MY MOTHER SEWS STONES (2021)

My Mother Sews Stones is a collection of poetry, notes, photography, design and illustrations. It was made over the course of a year, most of its content produced during quarantine. 62 pages, printed on satin, perfect bound booklet. Contact to order a copy.

“I can’t decide what part to play. To be the clown or the poet. To be the one that makes you laugh or the one that brings you down. Too often I feel like I want to play one of two faces, never knowing which one will give me the approval I search for. I fear being thought as too serious, or conversely too laughable, almost silly. I’ve always been adaptable when spending time with people that have vastly different personalities than me. I can lose myself in playing someone else for you, it’s an act of holding my breath until I know I haven’t been thought of as anything other than how I want. At parties I raise my voice to match your excitement so you don’t think I’m too quiet. In bedrooms ill put sweaters on as pants so that you know I can make you laugh. In silence, I won’t say words when I could, because I know you just need me there. On the street I won’t look at you in the eyes because I’m afraid you’ll read me. 

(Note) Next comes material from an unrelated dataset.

r²SCAN predicts that Ni7Al [I4/mmm] (+0.75% biaxial strain in the (100) plane) has a length of lattice vector c of 14.14 Å, a ρ_calc of 8.401 g/cm^3, a mean NN distance of 2.452 Å, a shortest Ni nearest-neighbour distance of 2.438 Å, a first-shell Ni bond distance (max.) of 2.521 Å and a strain perpendicular to the (100) plane of -0.887 %. r²SCAN predicts that tetragonal CuTiHf [I4mm] (-3% uniaxial strain along [100]) has a length of lattice vector c of 10.98 Å, a ρ_calc of 9.636 g/cm^3, a mean NN distance of 2.719 Å, a shortest Ti nearest-neighbour distance of 2.648 Å, a first-shell Ti bond distance (max.) of 3.472 Å and a mean ε_trans of 0.943 %. r²SCAN gives orthorhombic In₂Rb [Imma] (remark: doubtful: two programs disagree under PBEsol) a length of lattice vector c of 8.606 Å. r²SCAN gives tetragonal HgRb₂GeSe₄ [I4̄2m] (-1.5% biaxial strain in the (100) plane) a length of lattice vector c of 6.888 Å, a ρ_calc of 5.342 g/cm^3, a mean NN distance of 2.687 Å, a shortest Hg nearest-neighbour distance of 2.709 Å, a first-shell Hg bond distance (max.) of 2.709 Å and a strain perpendicular to the (100) plane of 0.909 %. HSE06 gives rhombohedral Al₂CO [R3̄m] (+3% biaxial strain in the (11-20) plane) a length of lattice vector c of 30.09 Å, a ρ_calc of 3.302 g/cm^3, a mean NN distance of 1.977 Å, a shortest C nearest-neighbour distance of 1.942 Å, a first-shell C bond distance (max.) of 2.309 Å and a strain perpendicular to the (112̄0) plane of -1.466 %. In experiments on unstrained Al2CO (wurtzite, P63mc), the density is 3.09 g/cm³ (X-ray density). r²SCAN predicts that TiAu4 [I4/m] (+1.5% uniaxial strain along [100]) has a length of lattice vector c of 3.931 Å, a ρ_calc of 16.32 g/cm^3, a mean NN distance of 2.803 Å, a shortest Au nearest-neighbour distance of 2.784 Å, a first-shell Au bond distance (max.) of 3.085 Å and a mean ε_trans of -0.607 %. Experiment gives unstrained TiAu4 (NiMo4 type, I4/m) c = 3.976 Å. r²SCAN predicts that tetragonal ScLiK₂I₂Br₄ [I4/m] (-1.5% biaxial strain in the (110) plane) has a length of lattice vector c of 11.72 Å, a ρ_calc of 3.692 g/cm^3, a mean NN distance of 2.866 Å, a shortest Li nearest-neighbour distance of 2.676 Å, a first-shell Li bond distance (max.) of 2.956 Å and a strain perpendicular to the (110) plane of 1.388 %. PBEsol gives rhombohedral LaRa₂SbO₆ [R3̄] (+1.5% uniaxial strain along [11-20]) a length of lattice vector c of 14.95 Å, a ρ_calc of 8.142 g/cm^3, a mean NN distance of 2.228 Å, a shortest Ra nearest-neighbour distance of 2.933 Å, a first-shell Ra bond distance (max.) of 3.279 Å and a mean ε_trans of -0.467 %. PBEsol predicts that tetragonal Mn₃Ge [I4/mmm] (-1% biaxial strain in the (100) plane) (remark: not the ground state) has a length of lattice vector c of 6.779 Å, a ρ_calc of 8.635 g/cm^3, a mean NN distance of 2.482 Å, a shortest Mn nearest-neighbour distance of 2.481 Å, a first-shell Mn bond distance (max.) of 2.596 Å and a strain perpendicular to the (100) plane of 1.183 %. When unstrained Mn3Ge (tetragonal D0_22 Heusler, I4/mmm) is measured, a = 3.816, c = 7.261 Å. r²SCAN predicts that tetragonal InCuGeS₄ [I4̄] (+2% biaxial strain in the (100) plane) has a length of lattice vector c of 10.29 Å, a ρ_calc of 3.943 g/cm^3, a mean NN distance of 2.286 Å, a shortest S nearest-neighbour distance of 2.240 Å, a first-shell S bond distance (max.) of 2.496 Å and a strain perpendicular to the (100) plane of -2.083 %. When unstrained InCuGeS4 (tetragonal) is measured, the density is 4.02 g/cm³ (directly measured density). r²SCAN predicts that tetragonal In₃CdBa [I4̄m2] (+1% uniaxial strain along [100]) has a length of lattice vector c of 12.32 Å, a ρ_calc of 6.670 g/cm^3, a mean NN distance of 3.071 Å, a shortest Ba nearest-neighbour distance of 3.747 Å, a first-shell Ba bond distance (max.) of 3.952 Å and a mean ε_trans of -0.245 %. r²SCAN predicts that trigonal SnPb₂Se₂Te [P3̄m1] (+3% biaxial strain in the (10-10) plane) has a length of lattice vector c of 11.14 Å, a ρ_calc of 7.205 g/cm^3, a mean NN distance of 3.099 Å, a shortest Te nearest-neighbour distance of 3.261 Å, a first-shell Te bond distance (max.) of 3.274 Å and a strain perpendicular to the (101̄0) plane of -2.571 %. r²SCAN predicts that tetragonal PdRb₂F₅ [P4/mmm] (+2.4% biaxial strain in the (100) plane) has a length of lattice vector c of 4.322 Å, a ρ_calc of 3.862 g/cm^3, a mean NN distance of 2.252 Å, a shortest Rb nearest-neighbour distance of 2.991 Å, a first-shell Rb bond distance (max.) of 3.096 Å and a strain perpendicular to the (100) plane of -1.068 %. r²SCAN gives FrLi3S2 [P-3m1] (-1% biaxial strain in the (10-10) plane) a length of lattice vector c of 6.508 Å, a ρ_calc of 2.556 g/cm^3, a mean NN distance of 2.503 Å, a shortest S nearest-neighbour distance of 2.227 Å and a first-shell S bond distance (max.) of 2.227 Å. r²SCAN predicts that tetragonal BiIn₂Pt₄Ti₄Sb [I4̄] (+4.5% uniaxial strain along [110]) has a length of lattice vector c of 12.27 Å, a ρ_calc of 10.35 g/cm^3, a mean NN distance of 2.662 Å, a shortest Sb nearest-neighbour distance of 2.663 Å, a first-shell Sb bond distance (max.) of 2.695 Å and a mean ε_trans of -1.317 %. r²SCAN predicts that rhombohedral CdB₂PbO₆ [R3̄] (+1.2% biaxial strain in the (10-10) plane) has a length of lattice vector c of 16.28 Å, a ρ_calc of 6.335 g/cm^3, a mean NN distance of 1.550 Å, a shortest B nearest-neighbour distance of 1.377 Å, a first-shell B bond distance (max.) of 1.379 Å and a strain perpendicular to the (101̄0) plane of -1.007 %. HSE06 predicts that CdO [I4/m] (+1.2% uniaxial strain along [100]) has a length of lattice vector c of 3.739 Å, a ρ_calc of 5.505 g/cm^3, a mean NN distance of 2.124 Å, a shortest Cd nearest-neighbour distance of 2.122 Å, a first-shell Cd bond distance (max.) of 2.234 Å and a mean ε_trans of -0.528 %. In the lab, unstrained CdO (rock-salt, Fm-3m) shows a density of 8.15 g/cm³. r²SCAN gives trigonal CuAsS [P3̄m1] (-0.8% biaxial strain in the (10-10) plane) a length of lattice vector c of 9.351 Å, a ρ_calc of 4.946 g/cm^3, a mean NN distance of 2.255 Å, a shortest S nearest-neighbour distance of 2.159 Å, a first-shell S bond distance (max.) of 2.258 Å and a strain perpendicular to the (101̄0) plane of 0.924 %. In the lab, unstrained CuAsS (lautite, Pna21) shows a density of 4.818 g/cm³ (calculated from X-ray cell). r²SCAN gives chalcopyrite BeGeN₂ (+0.8% biaxial strain in the (100) plane) a length of lattice vector c of 8.507 Å, a ρ_calc of 4.889 g/cm^3, a mean NN distance of 1.802 Å, a shortest Be nearest-neighbour distance of 1.780 Å, a first-shell Be bond distance (max.) of 1.782 Å and a strain perpendicular to the (100) plane of -0.681 %. HSE06+D3 gives solid hydrogen peroxide (HO) a length of lattice vector c of 7.617 Å, a ρ_calc of 1.823 g/cm^3, a mean NN distance of 0.992 Å, a shortest H nearest-neighbour distance of 0.992 Å and a first-shell H bond distance (max.) of 0.992 Å. In the lab, HO (P41212) shows a = 4.03, c = 8.04 Å (tetragonal) and a density of 1.6436 g/cm³ (solid, 267 K). r²SCAN predicts that tetragonal Mg₄Rb₂KCsP₄ [I4mm] (+2% biaxial strain in the (100) plane) has a length of lattice vector c of 16.42 Å, a ρ_calc of 2.788 g/cm^3, a mean NN distance of 2.927 Å, a shortest Rb nearest-neighbour distance of 3.485 Å, a first-shell Rb bond distance (max.) of 4.524 Å and a strain perpendicular to the (100) plane of -0.584 %. HSE06 predicts that La2Mn2O3Te2 [I4/mmm] (-0.8% biaxial strain in the (100) plane) has a length of lattice vector c of 20.61 Å, a ρ_calc of 6.396 g/cm^3, a mean NN distance of 2.410 Å, a shortest La nearest-neighbour distance of 2.380 Å, a first-shell La bond distance (max.) of 2.401 Å and a strain perpendicular to the (100) plane of 0.588 %. PBEsol gives rhombohedral NaNS₃ [R3̄c] (remark: doubtful) a length of lattice vector c of 13.86 Å. r²SCAN predicts that tetragonal PdBaSiGe₂ [I4mm] (+1% biaxial strain in the (100) plane) has a length of lattice vector c of 10.30 Å, a ρ_calc of 6.502 g/cm^3, a mean NN distance of 2.720 Å, a shortest Ge nearest-neighbour distance of 2.550 Å, a first-shell Ge bond distance (max.) of 2.696 Å and a strain perpendicular to the (100) plane of -0.933 %. r²SCAN predicts that CuInTe2 [I-42d] (-2% uniaxial strain along [100]) has a length of lattice vector c of 12.58 Å, a ρ_calc of 5.966 g/cm^3, a mean NN distance of 2.642 Å, a shortest Cu nearest-neighbour distance of 2.581 Å, a first-shell Cu bond distance (max.) of 2.581 Å and a mean ε_trans of 0.764 %. Experiment gives unstrained CuInTe2 (chalcopyrite, I-42d) a = 6.179, c = 12.365 Å (298 K) and a density of 6.1 g/cm³. HSE06 gives MgBeGe2P4 [I-4] (+1% biaxial strain in the (110) plane) a length of lattice vector c of 10.81 Å, a ρ_calc of 3.150 g/cm^3, a mean NN distance of 2.286 Å, a shortest P nearest-neighbour distance of 2.216 Å, a first-shell P bond distance (max.) of 2.488 Å and a strain perpendicular to the (110) plane of -0.579 %. HSE06+D3 gives 2H-SnS₂ [P3̄m1] (-0.8% biaxial strain in the (10-10) plane) a length of lattice vector c of 6.028 Å, a ρ_calc of 4.394 g/cm^3, a mean NN distance of 2.550 Å, a shortest Sn nearest-neighbour distance of 2.550 Å, a first-shell Sn bond distance (max.) of 2.562 Å and a strain perpendicular to the (101̄0) plane of 0.247 %. As measured, unstrained SnS2 (1T layered, P-3m1) has a = 3.65, c = 5.9 Å. As measured, unstrained SnS2 (berndtite, P-3m1) has a density of 4.5 g/cm³ (synthetic). HSE06 gives tetragonal BSi₂As [I4̄2d] (-0.5% biaxial strain in the (100) plane) a length of lattice vector c of 9.979 Å, a ρ_calc of 3.673 g/cm^3, a mean NN distance of 2.108 Å, a shortest Si nearest-neighbour distance of 2.017 Å, a first-shell Si bond distance (max.) of 2.017 Å and a strain perpendicular to the (100) plane of 0.308 %. r2SCAN+D3(BJ) gives rhombohedral GeP [R3m] (remark: doubtful) a length of lattice vector c of 23.01 Å. r²SCAN gives SnB2TiO6 [R-3] (+0.8% biaxial strain in the (11-20) plane) a length of lattice vector c of 16.20 Å, a ρ_calc of 4.194 g/cm^3, a mean NN distance of 1.550 Å, a shortest B nearest-neighbour distance of 1.375 Å, a first-shell B bond distance (max.) of 1.376 Å and a strain perpendicular to the (112̄0) plane of -0.489 %. HSE06 predicts that LaZnPO [R-3m] (-3% uniaxial strain along [11-20]) has a length of lattice vector c of 31.73 Å, a ρ_calc of 5.716 g/cm^3, a mean NN distance of 2.396 Å, a shortest Zn nearest-neighbour distance of 2.404 Å, a first-shell Zn bond distance (max.) of 2.547 Å and a mean ε_trans of 0.807 %. r²SCAN predicts that trigonal HfInNaF₆ [P312] (remark: doubtful: two programs disagree under PBEsol) has a length of lattice vector c of 5.578 Å.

One time, she told me I give away too much. I was standing in the hall as she walked away from me. “what do you mean” I asked. “You give too much away to people, you don’t save anything.” She said as if it was something I already should’ve understood. I didn’t know how to carry on the conversation nor did I feel as if I could. No matter how I’d present myself to others I was apparently too thin and her comment made it hard for me to believe that Iw as being anything else but too transparent. That my emotions, the way I spoke, how I dreamed aloud or the things I wanted to be honest about were objects too large to hold in two hands, too loud to fit into rooms and too much of me to relate to. That somewhere in the secrecy of one’s emotions lies a more redeemable personality. To not let others understand you as much as you want to be understood was attractive. The anticipation of knowing someone was better than seeing them as a whole. 

To be told you are too open for your own good is hard. It’s a refusal. It’s a form of assistance that is masked by good intentions but is only an uncomfortable reaction to the things that make us human. My sincerity was too close to what others felt but chose to be silent about. It made me think of all the ways in which I could hide myself. Would I be found more interesting if I didn’t give so much of myself away? It would require me to play a part. Am I the clown or the poet? To be taken too seriously or not seriously enough? The fluidity of becoming both will either empower or enrage me depending on the day. This obsession with defining myself for other people has always treated me unfairly.”